Traders monitor share prices at the London Stock Exchange. The bourse yesterday gained 0.5%.

AFP/London

European shares closed mostly higher yesterday encouraged by brighter Chinese economic data and a modest recovery in oil prices, but a downturn on Wall Street capped earlier gains. 
London and Paris were both higher, closing 0.5% and 0.3% up respectively, having fallen back from earlier highs on the back of upbeat figures from China providing some respite from a volatile start to 2016. 
Frankfurt was led slightly lower by weak auto stocks. 

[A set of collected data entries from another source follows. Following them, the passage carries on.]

MoS2(0001) [R3m] on a Ba4As2O(001) [I4/mmm] substrate | ML-r2SCAN+rVV10 | dipole-induced potential shift at the interface: 1.55 eV
Mg4Ti2PC5N3 (space group P-3m1), C vacancy, in the growth that favours it most | ML-r2SCAN with HSE06 band edges (remark: further charges may be stable) | E_form at the VBM (q = +2): 0.80 eV
Sn3CK2 (space group Fmm2) | ML-r2SCAN+rVV10 | interband contribution to ε_2 at 3 eV: 9.5
Ca5Pb2AuBr16 (space group P1) | ML-HSEsol | V/N: 32.4 Å3/atom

Ir$_{12}$Sc$_2$Ge$_7$ in No. 174 | ML-DFT-r2SCAN | fraction of daylight transmitted by a 10-nm-thick film: 20.6 %
Ag$_5$In$_3$Mg$_9$ in No. 162 | ML-DFT-r2SCAN | fraction of daylight transmitted by a 10-nm-thick film: 19.2 %
Y12Co5In in Immm | ML-DFT-r2SCAN | fraction of daylight transmitted by a 10-nm-thick film: 23.9 %
FeY$_2$Ge$_3$ in No. 25 | ML-DFT-r2SCAN | fraction of daylight transmitted by a 10-nm-thick film: 25.2 %
Hf2NbGa in P4/nbm | ML-DFT-r2SCAN | fraction of daylight transmitted by a 10-nm-thick film: 25.6 %
CaMg3 in Cmcm | ML-DFT-r2SCAN | fraction of daylight transmitted by a 10-nm-thick film: 35.0 %
Ru$_7$Ga$_3$Cr$_3$TiTa$_{14}$ in No. 65 | ML-DFT-r2SCAN | fraction of daylight transmitted by a 10-nm-thick film: 14.0 %
CaLa2Ag in P4/mmm | ML-DFT-r2SCAN | fraction of daylight transmitted by a 10-nm-thick film: 35.0 %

“European equities are mixed in late-day action, with strength in oil and gas issues on an initial rebound in crude oil prices fading and the euro turning modestly higher versus the US dollar,” analysts Charles Schwab said in a note to investors. 

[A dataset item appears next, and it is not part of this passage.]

# Surrogate-model predictions for known or invented materials (not first-principles results)

According to ML-r2SCAN+rVV10, cubic CaF₂ (110) on top of rhombohedral Cs₂O (101̄4) (remark: this method failed a lab check) has a separation work of 0.8 J m⁻².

US stocks opened higher eyeing a third straight gain as General Motors bolstered sentiment with an improved 2016 earnings forecast and a dividend hike, but the Dow Jones Industrial Average later slipped. 
It was down 0.3% at around 1645 GMT. 
In foreign exchange activity, the European single currency retreated to $1.0849. 
Oil prices saw a slight rebound after collapsing below $30 a barrel on Tuesday for the first time in 12 years on global crude oversupply. 
After more than a week of sharp equity losses fuelled by worries over China’s economy, news that the country’s exports had picked up in December provided some incentive to buy. 
“Stocks initially gained ground on higher oil prices, continued stability in the Chinese yuan, and a relatively favourable China trade 
report,” the Charles Schwab note said. 
The rise in Chinese overseas shipments, from a fall in November, indicated authorities’ weakening of the yuan currency against the dollar was beginning to filter through. 
The figures came against a backdrop of contracting global trade last year, meaning China’s export performance was relatively strong. 
However Sheraz Mian, of Zacks, sounded a note of caution despite the upbeat China trade data. 
“Today’s data notwithstanding, China’s status as a source of market uncertainty isn’t going away anytime soon. 
“The country’s manufacturing and trade sectors have clearly lost momentum, which has been weighing on overall GDP growth data,” he said. 
Yesterday US benchmark West Texas Intermediate and Brent crude both clambered back above $31 per barrel.